Pursuant to my rant on the futility of comparing, performance-wise, the output of various compilers, I wholly acknowledge the utility of systematically benchmarking FFmpeg. FATE is not an appropriate mechanism for doing so, at least not in its normal mode of operation. The “normal mode” would have each of every configuration (60 or so) running certain extended test specs during every cycle. Quite a waste.
Hypothesis: By tracking the performance of a single x86_64 configuration, we should be able to catch performance regressions in FFmpeg.
Proposed methodology: Create a new script that watches for SVN commits. For each and every commit (no skipping), check out the code, build it, and run a series of longer tests. Log the results and move on to the next revision.
What compiler to use? I’m thinking about using gcc 4.2.4 for this. In my (now abandoned) controlled benchmarks, it was the worst performer by a notable margin. I’m thinking that the low performance might help to accentuate performance regressions. Is this a plausible theory? 2 years of testing via FATE haven’t revealed any other major problems with this version.

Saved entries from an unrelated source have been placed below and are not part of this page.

First-principles data

Calculations on D022 Pd3In with optB86b-vdW yield a DOS within ~0.4 eV of E_F of 0.571 states/eV per atom.
With DFT-PBEsol, we obtain for a neutral Ge-on-Al antisite in YAlGe (I4/mmm) (30-atom cell) a DOS within ~0.4 eV of E_F of 0.419 states/eV per atom.
Calculations on Pt6PdAl (P4/mmm) with HSE03 yield a DOS within ~0.4 eV of E_F of 0.733 states/eV per atom.
Calculations on V_{Ge}^0 in rhombohedral Co3Ga3Ge (R-3m) (28-atom cell) with r2SCAN+rVV10 yield a DOS within ~0.4 eV of E_F of 0.422 states/eV per atom, a spin polarisation near the Fermi level of 14.65 %, a net spin magnetic moment per cell of 5.254 μB and a largest local spin magnetic moment μ_spin of 0.507 μB.
Calculations on Lu substituting for W in hexagonal WC (P-6m2) (1 in 18) with DFT-PBEsol (remark: doubtful: the average over energy may be far from the value at the Fermi level itself, and can even change the other way) yield a DOS within ~0.4 eV of E_F of 0.318 states/eV per atom.
With GAM, we obtain for a neutral Zn vacancy (next to 2 Ni and 7 Zn) in NiZn6 (Cmcm) (28-atom cell) a DOS within ~0.4 eV of E_F of 0.314 states/eV per atom.
With DFT-r2SCAN, we obtain for hexagonal SrAu2Ga (P6_3/mmc) a DOS within ~0.4 eV of E_F of 0.442 states/eV per atom.
Calculations on V_{Al}^0 in trigonal Ca3ZnAl3Sn2 (P31m) (27-atom cell) with DFT-r2SCAN yield a DOS within ~0.4 eV of E_F of 0.276 states/eV per atom.
With vdW-DF2, we obtain for Pd_{Zn}^0 (next to 2 Pd and 10 Zn) in cubic PdZn7 (Fm-3m) (32-atom cell) a DOS within ~0.4 eV of E_F of 0.245 states/eV per atom.
Calculations on Si_{Ge} in hexagonal Mo4GaGeC2 (P-6m2) (1 in 4) with DFT-r2SCAN yield a DOS within ~0.4 eV of E_F of 0.540 states/eV per atom.
Calculations on tetragonal SnCdSe2 (P4/mmm) with rev-vdW-DF2 yield a DOS within ~0.4 eV of E_F of 0.192 states/eV per atom.
With SOGGA, we obtain for tetragonal AgCu3 (P4/mmm) a DOS within ~0.4 eV of E_F of 0.288 states/eV per atom.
First-principles data

- the reaction RuO(Me-amd)* → Ru(Me-amd)* + O* on Ru(0001), Me-amd: N,N'-dimethylacetamidinate: r2SCAN+rVV10//rev-vdW-DF2 (remark: the same calculation in rev-vdW-DF2 missed its lab check) ETS − EIS, with the adsorbed reactant as initial state 0.54 eV
- CHCCHCHCC* → CCCHCHCC* + H* on Mo(110): r2SCAN+rVV10//rev-vdW-DF2 (remark: the same calculation in rev-vdW-DF2 missed its lab check) ETS − EIS, with the adsorbed reactant as initial state 1.11 eV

Computed values

UZrS₂Se₂ (space group Pmn2₁)
functional: PBEsol
density: 7.811 g/cm³
mean distance to the nearest neighbour: 2.724 Å
lattice constant a: 3.923 Å
lattice constant b: 7.231 Å
lattice constant c: 8.264 Å
mean distance from U to its 9 nearest neighbours: 2.869 Å

ordered Hf₂In₀.₇₅Ga₀.₂₅C (space group Imm2)
functional: r2SCAN
density: 11.40 g/cm³
mean distance to the nearest neighbour: 2.465 Å
lattice constant a: 3.302 Å
lattice constant b: 29.18 Å
lattice constant c: 5.713 Å
mean distance from Ga to its 12 nearest neighbours: 3.166 Å

Y7CoIrTe2 (space group Cm)
functional: r2SCAN
density: 6.377 g/cm³
mean distance to the nearest neighbour: 2.925 Å
lattice constant a: 18.36 Å
lattice constant b: 3.917 Å
lattice constant c: 9.560 Å
β of the conventional cell: 121.2 °

ordered FeSi₀.₅Ge₀.₅ (space group P4/mmm)
functional: r2SCAN
density: 8.075 g/cm³
mean distance to the nearest neighbour: 2.421 Å
mean distance from Si to its 8 nearest neighbours: 2.421 Å
mean distance from Ge to its 8 nearest neighbours: 2.421 Å

Ti₂HfTe₄Se₂ (space group C2/c)
functional: r2SCAN+D3(BJ)
density: 6.512 g/cm³
mean distance to the nearest neighbour: 2.666 Å
lattice constant a: 6.521 Å
lattice constant b: 11.30 Å
lattice constant c: 13.04 Å
β of the conventional cell: 90.37 °

CuSc₅Se₅S₃ (space group Cm)
functional: HSE06
density: 3.999 g/cm³
mean distance to the nearest neighbour: 2.494 Å
lattice constant a: 13.33 Å
lattice constant b: 7.694 Å
lattice constant c: 7.746 Å
β of the conventional cell: 125.5 °

HfTiSe4 (space group P2/m)
functional: r2SCAN+D3(BJ)
density: 6.392 g/cm³
mean distance to the nearest neighbour: 2.585 Å
mean distance from Hf to its 6 nearest neighbours: 2.642 Å
mean distance from Ti to its 6 nearest neighbours: 2.573 Å

ordered Zr₀.₇₅Ti₀.₂₅SiO₄ (space group C2)
functional: r2SCAN
density: 4.959 g/cm³
mean distance to the nearest neighbour: 1.726 Å
lattice constant a: 6.646 Å
lattice constant b: 10.46 Å
lattice constant c: 6.646 Å
β of the conventional cell: 90.01 °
Calculated properties

[HSE06] IrNiCu [I4mm], at 2.5 GPa: volume = 12.2 Å³ per atom
[MACE-MPA-0 (machine-learned potential)] LaAg2Au2In [Imm2]: elastic Debye temperature = 155.6 K
[PBEsol] InAlPSb [P2_1/m]: lattice constant a = 3.667 Å, lattice constant b = 4.956 Å, lattice constant c = 9.739 Å, density = 5.534 g/cm³, mean distance to the nearest neighbour = 2.588 Å, β of the conventional cell = 92.98 °
[HSE06] TiTaCu [P4/nmm]: density of states within about 0.2 eV of the Fermi level = 0.724 states/eV per atom
[HSE06] In3GaTe6 [R3]: calculated band gap = 0.00 eV
[r²SCAN] KAuC2 [P42/mmc]: lattice constant a = 5.151 Å, lattice constant c = 7.440 Å, density = 4.376 g/cm³, mean distance to the nearest neighbour = 1.917 Å, shortest distance from C to its first shell of neighbours = 1.238 Å, longest distance from C to its first shell of neighbours = 1.238 Å
[r²SCAN] TiSiC2 [P63mc]: mean electron mass = 0.41 electron masses
[PBEsol] Ti4Al3 [P6/mmm]: elastic constant C33 = 235.9 GPa, elastic constant C44 = 90.40 GPa, Poisson's ratio (Hill average) = 0.185, longitudinal speed of sound in a polycrystal = 7.886 km/s, transverse speed of sound in a polycrystal = 4.903 km/s, elastic Debye temperature = 639.9 K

{"compound": "Y6AuAg5", "space_group": "P2/m", "system": "Hg substituting for Au, 1 in 4", "method": "r²SCAN", "lattice constant a [Å]": 5.124, "b lattice parameter [Å]": 7.234, "c-axis lattice parameter [Å]": 8.097, "avg. dopant–NN distance (8 neighbors) [Å]": 3.168, "relative change in volume per atom [%]": 0.446}
{"compound": "Ba5Bi3O", "space_group": "Fmmm, No. 69", "method": "r²SCAN", "lattice constant a [Å]": 13.23, "b lattice parameter [Å]": 13.23, "c-axis lattice parameter [Å]": 16.12}
{"compound": "Mo2TaTi2", "space_group": "R-3m, No. 166", "method": "r²SCAN", "lattice constant a [Å]": 4.507, "c-axis lattice parameter [Å]": 13.99}
{"compound": "LiPSr", "space_group": "P-6m2, No. 187", "system": "Lu(Sr) center, 1 out of 8", "method": "r²SCAN", "lattice constant a [Å]": 4.246, "c-axis lattice parameter [Å]": 4.189, "avg. dopant–NN distance (12 neighbors) [Å]": 3.127, "relative change in volume per atom [%]": -3.120}
{"compound": "CsP3Zn4", "space_group": "P4/mmm, No. 123", "system": "Ba(Cs) center, 1 out of 4", "method": "r²SCAN", "lattice constant a [Å]": 4.105, "c-axis lattice parameter [Å]": 9.889, "avg. dopant–NN distance (20 neighbors) [Å]": 3.878, "relative change in volume per atom [%]": -2.841}
{"compound": "rhombohedral BaO3Ti", "system": "Br(O) center, 1 out of 21", "method": "r²SCAN", "lattice constant a [Å]": 5.796, "c-axis lattice parameter [Å]": 7.088, "avg. dopant–NN distance (2 neighbors) [Å]": 2.487, "relative change in volume per atom [%]": 5.148}
{"compound": "Cs2CaH4", "space_group": "I4/mmm", "method": "HSE06", "lattice constant a [Å]": 4.607, "c-axis lattice parameter [Å]": 15.55, "density ρ [g/cc]": 3.119, "avg. NN distance rNN [Å]": 2.553, "mean separation ⟨d⟩ between cesium and its 9 closest neighbors [Å]": 3.245, "measured": "a = 4.597, c = 15.528 Å (diffraction)"}
{"compound": "PbSe2", "space_group": "I4/mcm, No. 140", "system": "As(Se) center, 1 out of 16", "method": "r²SCAN", "lattice constant a [Å]": 6.449, "c-axis lattice parameter [Å]": 7.859, "average distance from the dopant site to its nearest neighbor [Å]": 2.387, "relative change in volume per atom [%]": -0.176}
{"compound": "Ca6VO8", "space_group": "Fm-3m", "method": "PBEsol", "lattice constant a [Å]": 9.333, "density ρ [g/cc]": 3.427, "avg. NN distance rNN [Å]": 2.168, "average O nearest-neighbor distance [Å]": 2.068}
{"compound": "Cu6MoO8", "space_group": "Pm-3, No. 200", "system": "P(O) center, 1 out of 16", "method": "r²SCAN", "lattice constant a [Å]": 5.491, "avg. dopant–NN distance (4 neighbors) [Å]": 2.365, "relative change in volume per atom [%]": 3.090}
{"compound": "HfN5Ti2Zr2", "space_group": "Immm, No. 71", "method": "r²SCAN", "lattice constant a [Å]": 3.145, "b lattice parameter [Å]": 4.460, "c-axis lattice parameter [Å]": 15.73, "density ρ [g/cc]": 7.926, "avg. NN distance rNN [Å]": 2.198, "shortest interatomic contact [Å]": 2.177}
{"compound": "Ag3Co4Ir", "space_group": "P3m1, No. 156", "method": "r²SCAN", "lattice constant a [Å]": 2.700, "c-axis lattice parameter [Å]": 17.43, "density ρ [g/cc]": 11.35, "avg. NN distance rNN [Å]": 2.539, "shortest interatomic contact [Å]": 2.388}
Task: estimate the PET-OMat-S (machine-learned potential) result for orthorhombic Zr2HgAl (space group Cmmm).
Answer: shear modulus (Hill average) 38.00 GPa, Young's modulus (Hill average) 101.3 GPa, energy relative to the P4/mmm structure 36.12 meV/atom, Poisson's ratio (Hill average) 0.334, longitudinal speed of sound in a polycrystal 4.283 km/s and transverse speed of sound in a polycrystal 2.140 km/s

Q: What does DFT-PBEsol give for cubic NiZnC6N6 (space group Fm-3m)?
A: The mean electron mass is 3.20 electron masses.

Task: estimate the PET-OMat-S (machine-learned potential) result for orthorhombic NiRu2Cu5 (space group Pmmm).
Answer: volume 12.3 Å³ per atom

Task: estimate the HSEsol result for monoclinic Li2MgY3S6 (space group C2/m) (+1.5% shear, axes [001] and [010]).
Answer: computed band gap 0.00 eV

Task: estimate the DFT-PBEsol result for monoclinic Th2NAsO (space group P2/m).
Answer: volume 19.4 Å³ per atom

Task: estimate the DFT-HSE06 result for trigonal PdAg2Cu3Sn6 (space group P3m1) (+2% axial strain in the [0001] direction).
Answer: density of states within about 0.4 eV of the Fermi level 0.303 states/eV per atom

Q: What does MACE-MPA-0 (machine-learned potential) give for orthorhombic Ga6N3P2As (space group Pmm2) (remark: without LO-TO splitting)?
A: The top optical phonon is 416 cm⁻¹.

Task: estimate the DFT-PBEsol result for orthorhombic Hf3Ta3Si4 (space group Amm2).
Answer: energy of formation -0.80 eV per atom

Q: What does AM05 give for cubic ScPd2Li (space group Fm-3m)?
A: The volume is 15.4 Å³ per atom.

Q: What does DFT-HSE06 give for monoclinic BaCrMoO6 (space group Cm) (fixed CaCrMoO6 cell)?
A: The largest spin moment on one atom is 1.838 μB.

Task: estimate the DFT-PBEsol result for orthorhombic W4ReMo3Sn4 (space group Amm2) (-1.5% (100) biaxial strain).
Answer: volume 17.9 Å³ per atom

Task: estimate the RPA@r²SCAN result for hexagonal MgSnB4 (space group P6/mmm).
Answer: energy of formation 0.23 eV per atom

Q: What does PET-OMat-S (machine-learned potential) give for hexagonal TaMnC (space group P-62m)?
A: The elastic constant C44 is 206.3 GPa, the Poisson's ratio (Hill average) is 0.252, the longitudinal speed of sound in a polycrystal is 6.617 km/s, the transverse speed of sound in a polycrystal is 3.809 km/s and the elastic Debye temperature is 574.7 K.

Q: What does rev-vdW-DF2 give for orthorhombic TaNb3S8 (space group Imm2) (at p = 3 GPa)?
A: The density of states within about 0.4 eV of the Fermi level is 0.685 states/eV per atom.

Q: What does PET-OMat-S (machine-learned potential) give for trigonal Pb2CdBeS4 (space group P3m1)?
A: The lowest optical phonon at the zone centre (negative if imaginary) is -39.82 cm⁻¹.

Q: What does DFT-PBEsol give for tetragonal SrGeTe2 (space group P4/mmm) (fixed CaGeTe2 cell)?
A: The mean electron mass is 0.09 electron masses.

What kind of samples to test? Thankfully, Big Buck Bunny is available in 4 common formats:
- MP4/MPEG-4 part 2 video/AC3 audio
- MP4/H.264 video/AAC audio
- Ogg/Theora video/Vorbis audio
- AVI/MS MPEG-4 video/MP3 audio
I have the 1080p versions of all those files, though I’m not sure if it’s necessary to decode all 10 minutes of each. It depends on what kind of hardware I select to run this on.
Further, I may wish to rip an entire audio CD as a single track, encode it with MP3, Vorbis, AAC, WMA, FLAC, and ALAC, and decode each of those.
What other common formats would be useful to track? Note that I only wish to benchmark decoding. My reasoning for this is that decoding should, on the whole, only ever get faster, never slower. Encoding might justifiably get slower as algorithmic trade-offs are made.
I’m torn on the matter of whether to validate the decoding output during the benchmarking test. The case against validation says that computing framecrc’s is going to impact the overall benchmarking process; further, validation is redundant since that’s FATE’s main job. The case for validation says that since this will always be run on the same configuration, there is no need to worry about off-by-1 rounding issues; further, if a validation fails, that data point can be scrapped (which will also happen if a build fails) and will not count towards the overall trend. An errant build could throw off the performance data. Back on the ‘against’ side, that’s exactly what statistical methods like weighted moving averages are supposed to help smooth out.
I’m hoping that graphing this idea for all to see will be made trivial thanks do Google’s Visualization API.
The script would run continuously, waiting for new SVN commits. When it’s not busy with new code, it would work backwards through FFmpeg’s history to backfill performance data.
So, does this whole idea hold water?
If I really want to run this on every single commit, I’m going to have to do a little analysis to determine a reasonable average number of FFmpeg SVN commits per day over the past year and perhaps what the rate of change is (I’m almost certain the rate of commits has been increasing). If anyone would like to take on that task, that would be a useful exercise (‘svn log’, some text manipulation tools, and a spreadsheet should do the trick; you could even put it in a Google Spreadsheet and post a comment with a link to the published document).